*** Text block ***

SORRY NOT SORRY
ABC chair Ita Buttrose is sorry if some people were disappointed by the broadcaster’s coronation coverage, The Australian ($) reports, in an apology to the Australian Monarchist League that chair Eric Abetz calls “exceptionally hollow”. Buttrose wrote that the coverage didn’t breach editorial guidelines, The Age ($) continues, and the ABC ombudsman found Indigenous perspectives were newsworthy. Some pro-monarchy viewers were miffed the coverage included a 45-minute chat about colonisation and Indigenous matters between former Q+A host Stan Grant, Indigenous activist Teela Reid and Australian Republic Movement’s Craig Foster, as well as lone monarchist Liberal MP Julian Leeser. Former PM Tony Abbott was invited but said no, the Oz continues, and Buttrose said he wasn’t the only one — a bunch of conservatives rejected the panel invitation. “The Australian Monarchist League was not approached,” Abetz sniffed.
It comes as Indigenous leader Noel Pearson says people like Acting Opposition Leader Sussan Ley saying we need more detail on the Voice to Parliament is a “furphy” and “disingenuous”, Guardian Australia reports. MPs are the ones who’ll design the details after the referendum and they know it, Pearson pointed out, standing alongside Leeser. Bizarrely, when ABC’s Insiders’ David Speers asked Ley about how the opposition’s alternative Voice would work, she said the detail would be worked out later because it requires “debate” and “conversations”. Meanwhile, art academic Professor Brenda Croft told The Australian ($) she was booted from a government probe into APY Arts Centre Collective’s alleged retouching of Indigenous works by white people because she’s “not the right type of Aborigine” in that she’s known for not kowtowing to anyone. Croft says she was asked to be the key arts adviser on the panel but was told by SA Arts Minister Andrea Michaels on Friday she was “not the right fit”, with Croft adding the review was “toothless” because it can only make recommendations.
DROP IN THE OCEAN
Home Affairs’ main contractors — Broadspectrum, Canstruct and Paladin — reportedly paid millions of taxpayer dollars to powerful Pacific Island politicians including Nauruan MP David Adeang so our offshore processing could continue on Nauru, mostly while Opposition Leader Peter Dutton was at the helm. The SMH ($) reports the AFP and Austrac are probing the payments, and added it could be referred to the corruption watchdog, the National Anti-Corruption Commission. Among the payments was Queensland company Canstruct’s “millions” to Nauru’s then-president to deliver water after being greenlit by Home Affairs. But the paper is careful to qualify that it’s not calling the payments bribes. Still, Home Affairs Minister Clare O’Neil says the allegations are “extremely serious”.
To other foreign affairs now and Prime Minister Anthony Albanese says AUKUS and our position on Palestine are not up for discussion, The Australian ($) reports. Labor is preparing for the ALP national conference next month, and a Victorian Labor source reckons a motion will be moved that we “suspend any further involvement in the AUKUS pact, including the development of nuclear-powered submarines”. At the Victorian ALP conference a similar anti-AUKUS motion was pulled from the agenda, the paper says. The updated national platform also calls for Australia to “recognise Palestine as a state”. It comes as Portugal’s Parliament formally recognised the 1948 Palestine Nakba at the weekend, which was seen as a “true expression of Portugal’s solidarity with the plight of the Palestinian people”, the Middle East Monitor reports.

*** End of Text block ***

- _Task_:
According to the news roundup, how long was the chat about colonisation and Indigenous matters in the coronation coverage?

*** Extracted material ***

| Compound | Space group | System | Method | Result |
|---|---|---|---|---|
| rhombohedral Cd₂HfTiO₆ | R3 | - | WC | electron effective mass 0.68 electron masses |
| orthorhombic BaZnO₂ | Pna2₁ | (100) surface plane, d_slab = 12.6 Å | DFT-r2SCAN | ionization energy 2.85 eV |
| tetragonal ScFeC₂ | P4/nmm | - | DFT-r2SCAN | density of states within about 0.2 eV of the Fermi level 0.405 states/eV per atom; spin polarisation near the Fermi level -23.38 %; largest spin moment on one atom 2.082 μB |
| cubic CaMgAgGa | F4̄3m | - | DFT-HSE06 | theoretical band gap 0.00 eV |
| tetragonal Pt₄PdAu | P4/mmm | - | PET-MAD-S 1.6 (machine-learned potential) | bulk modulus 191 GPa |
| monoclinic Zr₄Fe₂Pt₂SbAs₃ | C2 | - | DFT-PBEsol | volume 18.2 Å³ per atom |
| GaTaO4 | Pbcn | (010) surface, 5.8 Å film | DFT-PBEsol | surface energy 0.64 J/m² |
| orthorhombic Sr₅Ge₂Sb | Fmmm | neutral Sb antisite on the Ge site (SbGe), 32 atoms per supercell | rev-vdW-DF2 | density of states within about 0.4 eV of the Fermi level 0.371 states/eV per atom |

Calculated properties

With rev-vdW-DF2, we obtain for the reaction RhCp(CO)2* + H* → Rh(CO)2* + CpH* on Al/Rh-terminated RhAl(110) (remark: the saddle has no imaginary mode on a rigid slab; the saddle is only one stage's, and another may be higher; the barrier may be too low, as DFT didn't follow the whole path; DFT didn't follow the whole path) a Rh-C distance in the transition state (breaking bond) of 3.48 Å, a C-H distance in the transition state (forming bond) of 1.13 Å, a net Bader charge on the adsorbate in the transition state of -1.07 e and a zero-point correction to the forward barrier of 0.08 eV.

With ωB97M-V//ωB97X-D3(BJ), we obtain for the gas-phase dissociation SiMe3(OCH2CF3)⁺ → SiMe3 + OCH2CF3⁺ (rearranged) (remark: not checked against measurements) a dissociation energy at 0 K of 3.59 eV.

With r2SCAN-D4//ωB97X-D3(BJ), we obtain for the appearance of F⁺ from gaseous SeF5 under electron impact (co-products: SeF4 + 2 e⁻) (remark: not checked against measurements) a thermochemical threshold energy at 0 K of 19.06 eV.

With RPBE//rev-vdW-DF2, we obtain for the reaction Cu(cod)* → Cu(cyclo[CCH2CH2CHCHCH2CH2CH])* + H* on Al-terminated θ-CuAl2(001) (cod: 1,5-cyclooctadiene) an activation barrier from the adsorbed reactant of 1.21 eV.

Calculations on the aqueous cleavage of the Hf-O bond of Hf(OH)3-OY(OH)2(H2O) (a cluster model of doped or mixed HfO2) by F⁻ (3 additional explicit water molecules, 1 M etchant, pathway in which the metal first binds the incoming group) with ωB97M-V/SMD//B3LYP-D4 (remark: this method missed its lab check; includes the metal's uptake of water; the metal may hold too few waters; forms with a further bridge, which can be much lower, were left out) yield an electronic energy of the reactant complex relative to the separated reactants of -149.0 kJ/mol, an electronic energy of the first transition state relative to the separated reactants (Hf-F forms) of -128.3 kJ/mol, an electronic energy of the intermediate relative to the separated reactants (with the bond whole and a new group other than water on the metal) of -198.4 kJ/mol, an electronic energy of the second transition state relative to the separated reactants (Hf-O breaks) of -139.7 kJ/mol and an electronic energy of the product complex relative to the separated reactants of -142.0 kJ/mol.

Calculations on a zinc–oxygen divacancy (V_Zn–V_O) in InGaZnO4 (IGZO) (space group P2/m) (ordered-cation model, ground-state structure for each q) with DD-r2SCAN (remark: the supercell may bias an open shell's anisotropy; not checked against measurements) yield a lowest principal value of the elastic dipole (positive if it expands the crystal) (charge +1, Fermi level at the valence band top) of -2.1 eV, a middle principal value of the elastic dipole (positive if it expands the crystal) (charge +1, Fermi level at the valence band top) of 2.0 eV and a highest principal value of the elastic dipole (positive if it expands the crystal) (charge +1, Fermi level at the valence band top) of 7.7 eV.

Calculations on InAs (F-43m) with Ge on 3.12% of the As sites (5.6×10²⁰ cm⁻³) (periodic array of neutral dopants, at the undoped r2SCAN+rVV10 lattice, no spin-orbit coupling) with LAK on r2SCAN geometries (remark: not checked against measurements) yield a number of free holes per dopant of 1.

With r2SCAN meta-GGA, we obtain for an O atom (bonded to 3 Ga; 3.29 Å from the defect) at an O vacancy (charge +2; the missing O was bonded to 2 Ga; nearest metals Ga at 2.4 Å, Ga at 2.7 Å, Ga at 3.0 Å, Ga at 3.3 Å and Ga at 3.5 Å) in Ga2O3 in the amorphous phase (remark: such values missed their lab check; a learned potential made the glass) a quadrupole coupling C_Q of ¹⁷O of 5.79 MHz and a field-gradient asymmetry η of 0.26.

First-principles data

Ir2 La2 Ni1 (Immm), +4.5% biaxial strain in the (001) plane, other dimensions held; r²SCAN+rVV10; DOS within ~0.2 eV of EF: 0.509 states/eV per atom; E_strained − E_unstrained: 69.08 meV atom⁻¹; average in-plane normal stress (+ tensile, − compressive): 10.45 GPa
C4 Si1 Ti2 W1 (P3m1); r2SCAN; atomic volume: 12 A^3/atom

*** End of Extracted material ***
*** Extracted material ***

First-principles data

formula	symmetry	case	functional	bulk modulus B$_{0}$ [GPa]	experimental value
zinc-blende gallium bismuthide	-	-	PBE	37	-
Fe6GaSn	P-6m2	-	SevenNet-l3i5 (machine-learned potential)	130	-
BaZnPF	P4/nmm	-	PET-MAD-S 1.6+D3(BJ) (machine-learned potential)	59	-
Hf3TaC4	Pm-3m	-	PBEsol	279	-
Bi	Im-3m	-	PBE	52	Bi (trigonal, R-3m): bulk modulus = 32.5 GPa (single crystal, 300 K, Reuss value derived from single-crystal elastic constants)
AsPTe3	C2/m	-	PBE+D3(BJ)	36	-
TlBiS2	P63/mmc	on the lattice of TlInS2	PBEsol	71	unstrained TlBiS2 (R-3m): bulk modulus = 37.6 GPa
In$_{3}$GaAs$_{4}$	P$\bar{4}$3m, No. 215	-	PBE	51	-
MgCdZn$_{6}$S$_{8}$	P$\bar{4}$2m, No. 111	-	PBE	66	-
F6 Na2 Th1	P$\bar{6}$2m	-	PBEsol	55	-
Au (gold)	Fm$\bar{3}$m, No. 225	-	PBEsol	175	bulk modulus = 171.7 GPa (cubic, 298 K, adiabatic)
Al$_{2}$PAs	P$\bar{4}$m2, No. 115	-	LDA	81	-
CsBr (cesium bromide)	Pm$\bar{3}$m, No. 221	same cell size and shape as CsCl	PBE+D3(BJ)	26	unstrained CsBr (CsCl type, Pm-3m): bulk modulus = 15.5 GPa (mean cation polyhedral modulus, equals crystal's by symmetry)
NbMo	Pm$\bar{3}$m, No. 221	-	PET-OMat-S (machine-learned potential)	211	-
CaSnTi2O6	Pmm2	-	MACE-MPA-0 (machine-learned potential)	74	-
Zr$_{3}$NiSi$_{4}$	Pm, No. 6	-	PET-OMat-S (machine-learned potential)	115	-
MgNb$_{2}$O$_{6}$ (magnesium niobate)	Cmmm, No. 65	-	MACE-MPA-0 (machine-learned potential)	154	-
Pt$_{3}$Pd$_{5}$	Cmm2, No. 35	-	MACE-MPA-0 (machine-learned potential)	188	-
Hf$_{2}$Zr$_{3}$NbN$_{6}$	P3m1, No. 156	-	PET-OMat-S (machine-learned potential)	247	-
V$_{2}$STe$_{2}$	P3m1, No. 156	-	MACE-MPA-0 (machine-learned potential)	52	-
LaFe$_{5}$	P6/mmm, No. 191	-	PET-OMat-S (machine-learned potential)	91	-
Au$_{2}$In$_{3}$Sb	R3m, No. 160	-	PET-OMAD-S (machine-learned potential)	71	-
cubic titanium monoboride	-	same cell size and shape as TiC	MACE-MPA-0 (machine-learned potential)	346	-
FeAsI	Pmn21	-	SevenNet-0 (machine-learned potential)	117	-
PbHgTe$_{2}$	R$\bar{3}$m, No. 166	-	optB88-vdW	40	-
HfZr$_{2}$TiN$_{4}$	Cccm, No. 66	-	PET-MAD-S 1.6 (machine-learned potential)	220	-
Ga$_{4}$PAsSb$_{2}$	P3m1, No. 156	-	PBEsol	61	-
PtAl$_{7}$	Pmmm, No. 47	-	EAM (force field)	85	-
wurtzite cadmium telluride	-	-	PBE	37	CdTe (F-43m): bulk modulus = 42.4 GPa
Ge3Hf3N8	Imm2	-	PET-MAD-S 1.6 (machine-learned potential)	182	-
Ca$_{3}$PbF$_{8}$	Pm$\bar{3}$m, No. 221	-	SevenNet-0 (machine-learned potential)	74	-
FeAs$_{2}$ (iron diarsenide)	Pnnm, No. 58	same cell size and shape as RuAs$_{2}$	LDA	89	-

*** End of Extracted material ***
*** Extracted material ***

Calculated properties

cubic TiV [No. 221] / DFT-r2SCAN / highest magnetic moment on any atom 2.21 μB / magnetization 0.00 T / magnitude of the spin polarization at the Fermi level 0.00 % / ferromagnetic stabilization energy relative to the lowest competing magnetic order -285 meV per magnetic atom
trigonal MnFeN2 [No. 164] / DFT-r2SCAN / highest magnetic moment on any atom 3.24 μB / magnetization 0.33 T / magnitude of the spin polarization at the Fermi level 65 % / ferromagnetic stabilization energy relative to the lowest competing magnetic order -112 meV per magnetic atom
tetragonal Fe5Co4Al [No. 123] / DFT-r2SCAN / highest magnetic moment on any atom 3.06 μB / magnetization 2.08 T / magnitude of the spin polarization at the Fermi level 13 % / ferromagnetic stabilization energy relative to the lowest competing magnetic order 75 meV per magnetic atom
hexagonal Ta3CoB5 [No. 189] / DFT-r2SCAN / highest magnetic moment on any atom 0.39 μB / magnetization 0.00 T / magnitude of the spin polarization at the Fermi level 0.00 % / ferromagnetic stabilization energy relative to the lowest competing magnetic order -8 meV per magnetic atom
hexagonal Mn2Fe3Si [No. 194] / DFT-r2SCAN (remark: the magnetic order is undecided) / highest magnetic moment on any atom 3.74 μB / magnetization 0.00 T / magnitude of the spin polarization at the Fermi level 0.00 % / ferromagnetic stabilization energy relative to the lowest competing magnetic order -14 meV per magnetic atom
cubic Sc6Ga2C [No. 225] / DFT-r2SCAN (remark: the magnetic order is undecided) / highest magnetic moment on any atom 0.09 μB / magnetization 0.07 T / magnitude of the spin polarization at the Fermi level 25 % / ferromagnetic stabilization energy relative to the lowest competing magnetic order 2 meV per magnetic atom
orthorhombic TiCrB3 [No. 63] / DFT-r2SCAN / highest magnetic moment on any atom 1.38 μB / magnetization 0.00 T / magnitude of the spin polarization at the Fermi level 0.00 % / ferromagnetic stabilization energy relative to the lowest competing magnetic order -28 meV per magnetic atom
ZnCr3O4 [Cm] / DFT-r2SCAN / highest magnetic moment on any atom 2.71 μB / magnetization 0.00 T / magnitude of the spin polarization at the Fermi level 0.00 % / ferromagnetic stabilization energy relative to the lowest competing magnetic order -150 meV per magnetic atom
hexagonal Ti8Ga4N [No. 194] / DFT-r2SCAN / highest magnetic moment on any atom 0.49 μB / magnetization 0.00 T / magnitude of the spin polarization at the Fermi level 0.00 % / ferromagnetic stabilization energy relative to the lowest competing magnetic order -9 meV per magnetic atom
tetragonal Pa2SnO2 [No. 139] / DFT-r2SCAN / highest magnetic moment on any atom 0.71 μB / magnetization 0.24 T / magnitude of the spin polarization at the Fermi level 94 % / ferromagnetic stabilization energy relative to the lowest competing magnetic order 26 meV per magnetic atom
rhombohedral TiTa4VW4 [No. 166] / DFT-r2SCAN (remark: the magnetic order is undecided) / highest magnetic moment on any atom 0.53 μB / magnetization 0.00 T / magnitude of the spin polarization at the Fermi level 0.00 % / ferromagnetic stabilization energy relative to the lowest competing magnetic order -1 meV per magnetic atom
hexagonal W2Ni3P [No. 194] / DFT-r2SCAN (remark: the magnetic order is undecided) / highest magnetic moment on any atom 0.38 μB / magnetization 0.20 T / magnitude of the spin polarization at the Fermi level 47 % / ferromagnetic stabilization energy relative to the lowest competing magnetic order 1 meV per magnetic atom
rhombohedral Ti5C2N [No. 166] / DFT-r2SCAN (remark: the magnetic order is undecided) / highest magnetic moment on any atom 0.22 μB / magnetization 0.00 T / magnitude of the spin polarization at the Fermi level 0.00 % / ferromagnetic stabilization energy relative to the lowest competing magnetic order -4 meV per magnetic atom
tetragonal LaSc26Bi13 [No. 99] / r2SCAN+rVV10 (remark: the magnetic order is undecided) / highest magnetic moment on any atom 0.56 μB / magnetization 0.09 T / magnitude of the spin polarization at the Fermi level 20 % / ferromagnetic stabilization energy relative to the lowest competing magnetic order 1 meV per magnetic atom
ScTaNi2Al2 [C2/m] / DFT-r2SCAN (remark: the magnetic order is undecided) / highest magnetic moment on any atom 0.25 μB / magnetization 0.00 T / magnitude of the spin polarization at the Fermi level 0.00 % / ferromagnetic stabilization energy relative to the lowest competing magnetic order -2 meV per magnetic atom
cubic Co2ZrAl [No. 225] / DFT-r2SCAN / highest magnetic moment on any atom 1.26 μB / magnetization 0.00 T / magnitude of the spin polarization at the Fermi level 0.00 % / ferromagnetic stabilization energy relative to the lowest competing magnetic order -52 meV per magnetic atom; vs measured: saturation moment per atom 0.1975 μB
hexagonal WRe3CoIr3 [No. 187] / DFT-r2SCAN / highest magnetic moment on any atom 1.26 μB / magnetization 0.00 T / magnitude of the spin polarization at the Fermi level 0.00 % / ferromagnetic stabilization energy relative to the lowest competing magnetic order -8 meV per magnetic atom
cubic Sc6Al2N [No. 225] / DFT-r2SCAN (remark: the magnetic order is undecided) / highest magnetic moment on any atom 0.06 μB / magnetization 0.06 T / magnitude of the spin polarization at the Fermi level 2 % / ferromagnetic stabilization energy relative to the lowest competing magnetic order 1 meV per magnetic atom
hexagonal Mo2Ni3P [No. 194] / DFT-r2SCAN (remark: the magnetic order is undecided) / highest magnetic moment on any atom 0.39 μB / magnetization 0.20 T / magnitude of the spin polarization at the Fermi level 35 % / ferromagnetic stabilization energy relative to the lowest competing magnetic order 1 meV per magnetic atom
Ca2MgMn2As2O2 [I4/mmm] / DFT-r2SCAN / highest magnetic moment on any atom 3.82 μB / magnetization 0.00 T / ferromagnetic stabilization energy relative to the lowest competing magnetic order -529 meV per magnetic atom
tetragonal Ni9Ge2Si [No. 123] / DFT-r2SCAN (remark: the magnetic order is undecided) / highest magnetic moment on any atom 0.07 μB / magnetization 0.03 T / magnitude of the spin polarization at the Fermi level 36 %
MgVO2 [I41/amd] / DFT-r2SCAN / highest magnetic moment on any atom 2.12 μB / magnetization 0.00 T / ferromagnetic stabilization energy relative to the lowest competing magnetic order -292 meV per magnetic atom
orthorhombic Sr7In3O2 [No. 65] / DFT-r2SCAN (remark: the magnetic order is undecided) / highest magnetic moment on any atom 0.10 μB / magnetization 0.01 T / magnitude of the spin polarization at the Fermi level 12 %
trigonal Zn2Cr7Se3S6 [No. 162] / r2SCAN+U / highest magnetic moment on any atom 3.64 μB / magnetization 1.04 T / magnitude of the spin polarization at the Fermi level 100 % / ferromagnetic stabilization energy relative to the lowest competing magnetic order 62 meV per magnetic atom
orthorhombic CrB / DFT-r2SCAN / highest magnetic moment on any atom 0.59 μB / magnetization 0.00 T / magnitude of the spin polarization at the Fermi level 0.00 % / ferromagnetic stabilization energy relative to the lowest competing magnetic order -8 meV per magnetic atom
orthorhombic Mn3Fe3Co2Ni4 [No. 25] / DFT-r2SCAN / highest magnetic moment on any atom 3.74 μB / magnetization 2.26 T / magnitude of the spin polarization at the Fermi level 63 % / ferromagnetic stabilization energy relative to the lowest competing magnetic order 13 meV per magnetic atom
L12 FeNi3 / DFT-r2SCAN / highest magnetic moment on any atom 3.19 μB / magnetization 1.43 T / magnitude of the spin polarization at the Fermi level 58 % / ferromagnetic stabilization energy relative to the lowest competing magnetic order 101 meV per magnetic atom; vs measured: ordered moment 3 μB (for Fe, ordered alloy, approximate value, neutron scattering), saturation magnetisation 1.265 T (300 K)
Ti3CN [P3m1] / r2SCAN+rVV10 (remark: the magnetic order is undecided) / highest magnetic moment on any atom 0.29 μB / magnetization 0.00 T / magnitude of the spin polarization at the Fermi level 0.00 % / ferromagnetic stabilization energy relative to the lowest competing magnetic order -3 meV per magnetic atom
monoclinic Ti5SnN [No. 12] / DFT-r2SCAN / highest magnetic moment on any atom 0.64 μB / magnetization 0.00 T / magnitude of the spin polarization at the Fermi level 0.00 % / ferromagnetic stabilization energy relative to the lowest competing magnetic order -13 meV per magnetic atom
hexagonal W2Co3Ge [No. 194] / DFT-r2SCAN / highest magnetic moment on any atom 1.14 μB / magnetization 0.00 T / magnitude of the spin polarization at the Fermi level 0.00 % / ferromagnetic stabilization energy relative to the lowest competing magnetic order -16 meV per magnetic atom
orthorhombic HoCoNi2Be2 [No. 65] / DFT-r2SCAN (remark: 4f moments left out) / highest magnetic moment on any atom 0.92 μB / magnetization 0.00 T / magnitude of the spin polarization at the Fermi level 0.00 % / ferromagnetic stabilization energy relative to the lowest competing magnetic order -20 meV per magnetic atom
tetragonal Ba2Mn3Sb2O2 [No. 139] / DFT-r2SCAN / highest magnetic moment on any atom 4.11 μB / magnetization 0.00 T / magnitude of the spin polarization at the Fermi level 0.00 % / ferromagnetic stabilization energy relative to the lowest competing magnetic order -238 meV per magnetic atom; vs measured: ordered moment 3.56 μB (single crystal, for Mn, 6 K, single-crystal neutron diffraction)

*** End of Extracted material ***

- _Answer space_:
45 minutes